Drupal-powered websites are usually a favorite target for hackers and so the web administrators are highly recommended to install the latest release Drupal 7.69, 8.7.11, or 8.8.1 to prevent remote hackers from compromising web servers.
There are three “moderately critical” and a critical vulnerability present in Drupal.
Critical Symlinks Vulnerability in Drupal
The only advisory with critical severity includes patches for multiple vulnerabilities in a third-party library, called ‘Archive_Tar,’ that Drupal Core uses for creating, listing, extracting and adding files to tar archives.
The vulnerability resides in the way the affected library untar archives with symlinks, which when exploited, could permit an attacker to overwrite sensitive files on a targeted server by uploading a maliciously crafted tar file.
As a result of this the flaw affects only Drupal websites that are configured to process .tar, .tar.gz, .bz2, or .tlz files uploaded by untrusted users.
The Drupal developers stated that a proof-of-concept exploit for this vulnerability already exists and that it is possible to see hackers actively exploiting this flaw in the wild to target Drupal websites.
Moderately Critical Drupal Vulnerabilities
Three “moderately critical” vulnerabilities in the Core software were also patched by the developers. They are
Denial of Service (DoS): The install.php file used by Drupal 8 Core has a flaw which could be exploited by a remote, unauthenticated attacker to impair the availability of a targeted website by corrupting its cached data.
Security Restriction Bypass: The file upload function in Drupal 8 does not strip leading and trailing dot (‘.’) from filenames, which can be used by an attacker with file upload ability to overwrite arbitrary system files, such as .htaccess to bypass security protections.

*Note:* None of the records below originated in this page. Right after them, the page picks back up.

ordered In₀.₅Ga₀.₅S₀.₅Se₀.₅ [C2/m], Ge_Ga, 1 in 6 / LDA (remark: doubtful: the moment doesn't fit the electron count, so bands are partly filled on this k-mesh) / theoretical largest gap near EF: 0.421 eV / theoretical electronic gap between occupied and empty levels: 0.000 eV
CsKCdSn [Amm2], neutral Csᵢ, 32-atom cell / rev-vdW-DF2 / theoretical largest gap near EF: 0.260 eV / theoretical electronic gap between occupied and empty levels: 0.000 eV
Sr₂LaNbN₄ [Pmn2₁], neutral V_N (site 2 of 3), 32-atom cell / HSE06 / theoretical largest gap near EF: 0.960 eV / theoretical electronic gap between occupied and empty levels: 0.371 eV / total spin magnetic moment of the cell: 1 Bohr magnetons / highest spin magnetic moment among all atomic sites: 0.074 Bohr magnetons
BiInS₃ [Pnma] / Hartree-Fock / theoretical largest gap near EF: 7.637 eV / theoretical electronic gap between occupied and empty levels: 7.637 eV; vs observed: BiInS3 (Pnma): band gap 1.3 eV (film, 500 nm, optical absorption)
YAgZrS₄ [Imma] / r2SCAN+D3(BJ)-ATM / theoretical largest gap near EF: 0.858 eV / theoretical electronic gap between occupied and empty levels: 0.858 eV
RaSrNiWO6 [F-43m] / HSE06 (remark: not the ground state) / theoretical largest gap near EF: 4.215 eV / theoretical electronic gap between occupied and empty levels: 4.215 eV / highest spin magnetic moment among all atomic sites: 1.778 Bohr magnetons
Cd6HgTe7 [P1] / r²SCAN / theoretical largest gap near EF: 0.877 eV / theoretical electronic gap between occupied and empty levels: 0.877 eV
2H-AgAlO₂ / HSE06 / theoretical largest gap near EF: 2.925 eV / theoretical electronic gap between occupied and empty levels: 2.925 eV; vs observed: AgAlO2 (β, cristobalite type): band gap 2.95 eV
Ba₂LaTaO₆ [R3̄] / DSH / theoretical largest gap near EF: 6.184 eV / theoretical electronic gap between occupied and empty levels: 6.184 eV
antifluorite Mg2Ge [Fm-3m] / DD-r2SCANH / theoretical largest gap near EF: 0.690 eV / theoretical electronic gap between occupied and empty levels: 0.690 eV; vs observed: band gap 0.54 eV (polycrystal)
Rb2CaCl2I2 [I4/mmm], neutral Cl vacancy, 35-atom cell / DD-r2SCANH / theoretical largest gap near EF: 3.496 eV / theoretical electronic gap between occupied and empty levels: 2.626 eV / total spin magnetic moment of the cell: 1 Bohr magnetons / highest spin magnetic moment among all atomic sites: 0.037 Bohr magnetons
Mg₃Ga₂SnO₈ [Cm], neutral Snᵢ, 28-atom cell / r²SCAN / theoretical largest gap near EF: 0.968 eV / theoretical electronic gap between occupied and empty levels: 0.968 eV
SiCl₂ [Pnma], As_Si, 1 in 8 / HSE06+D3(BJ) (remark: doubtful) / theoretical largest gap near EF: 1.702 eV / total spin magnetic moment of the cell: 0.000 Bohr magnetons / highest spin magnetic moment among all atomic sites: 0.000 Bohr magnetons
half-Heusler ScNiSb [F-43m], Hf substituting for Sc, 25% Hf / r²SCAN / theoretical largest gap near EF: 0.517 eV / theoretical electronic gap between occupied and empty levels: 0.000 eV; vs observed: undoped ScNiSb (F-43m): band gap 0.38 eV (Arrhenius fit of resistivity)
LiSr₄B₃N₆ [Im3̄m] / r2SCAN+SOC / theoretical largest gap near EF: 2.576 eV / theoretical electronic gap between occupied and empty levels: 2.576 eV
Ca₄LuB₃O₁₀ [Cm], Si_B (site 2 of 2), 1 in 6 / HSE06 (remark: doubtful: the cell isn't fully relaxed) / theoretical largest gap near EF: 3.951 eV / theoretical electronic gap between occupied and empty levels: 1.746 eV / total spin magnetic moment of the cell: 1 Bohr magnetons / highest spin magnetic moment among all atomic sites: 0.100 Bohr magnetons
CdI2-type SiS₂, vanadium at the Si position, 1 in 9 / HSE06+D3(BJ) (remark: doubtful) / theoretical largest gap near EF: 0.870 eV
Ca₃Fe₃Si₂SbO₁₄ [P321], neutral V_Si, 46-atom cell / HSE06 (remark: not the ground state; doubtful) / theoretical largest gap near EF: 1.680 eV / theoretical electronic gap between occupied and empty levels: 1.680 eV / total spin magnetic moment of the cell: 26 Bohr magnetons / highest spin magnetic moment among all atomic sites: 4.180 Bohr magnetons
ordered Sn₀.₂₅Ge₀.₇₅Se₀.₂₅Te₀.₇₅ [Pm], neutral V_Ge (site 2 of 3), 32-atom cell / HSE06 / theoretical largest gap near EF: 0.405 eV / theoretical electronic gap between occupied and empty levels: 0.000 eV
γ-MnP₄ / SCAN0 / theoretical largest gap near EF: 2.751 eV / theoretical electronic gap between occupied and empty levels: 2.751 eV; vs observed: MnP4 (monoclinic 8-layer (8L), C2/c): band gap 0.28 eV (single crystal, thermal gap, twice the resistivity activation energy, resistivity vs temperature)
cubic perovskite SrSiO₃ / TPSSh / theoretical largest gap near EF: 4.166 eV / theoretical electronic gap between occupied and empty levels: 4.166 eV
FrK₂F₃ [P3̄m1] / HSE12s / theoretical largest gap near EF: 7.552 eV / theoretical electronic gap between occupied and empty levels: 7.552 eV / arithmetic mean of the Voigt and Reuss shear moduli: 15.27 GPa / VRH-averaged elastic modulus E: 39.41 GPa / C11: 51.88 GPa / C12: 21.31 GPa
M-type YTaO₄, Nb_Y, 1 in 4 / HSE06 / theoretical largest gap near EF: 3.059 eV / theoretical electronic gap between occupied and empty levels: 1.897 eV / total spin magnetic moment of the cell: 2 Bohr magnetons / highest spin magnetic moment among all atomic sites: 1.256 Bohr magnetons; vs observed: undoped YTaO4 (C2/c): optical gap 5.0 eV (single crystal, absorption edge from Tauc plots of polarized transmittance)
Zr₂TiSn₂Se₁₀ [C2/m], neutral Ti_Zr, 30-atom cell / HSE06+D3(BJ) / theoretical largest gap near EF: 0.727 eV / theoretical electronic gap between occupied and empty levels: 0.727 eV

Unauthorized Access: This vulnerability is found in Drupal’s default Media Library module when it doesn’t correctly restrict access to media items in certain configurations. So, it allows a low-privileged user to gain unauthorized access to sensitive information.
The developers said that the affected web admins can mitigate the access media bypass vulnerability by unchecking the “Enable advanced UI” checkbox on /admin/config/media/media-library, though this mitigation is not available in 8.7.x.
These “moderately critical” vulnerabilities have been patched with the release of Drupal versions 8.7.11 and 8.8.1, but no proof-of-concept for these flaws were made available.
As the critical Drupal vulnerability has a proof-of-concept, those users running vulnerable versions of Drupal are highly recommended to update their CMS to the latest Drupal core release at the earliest.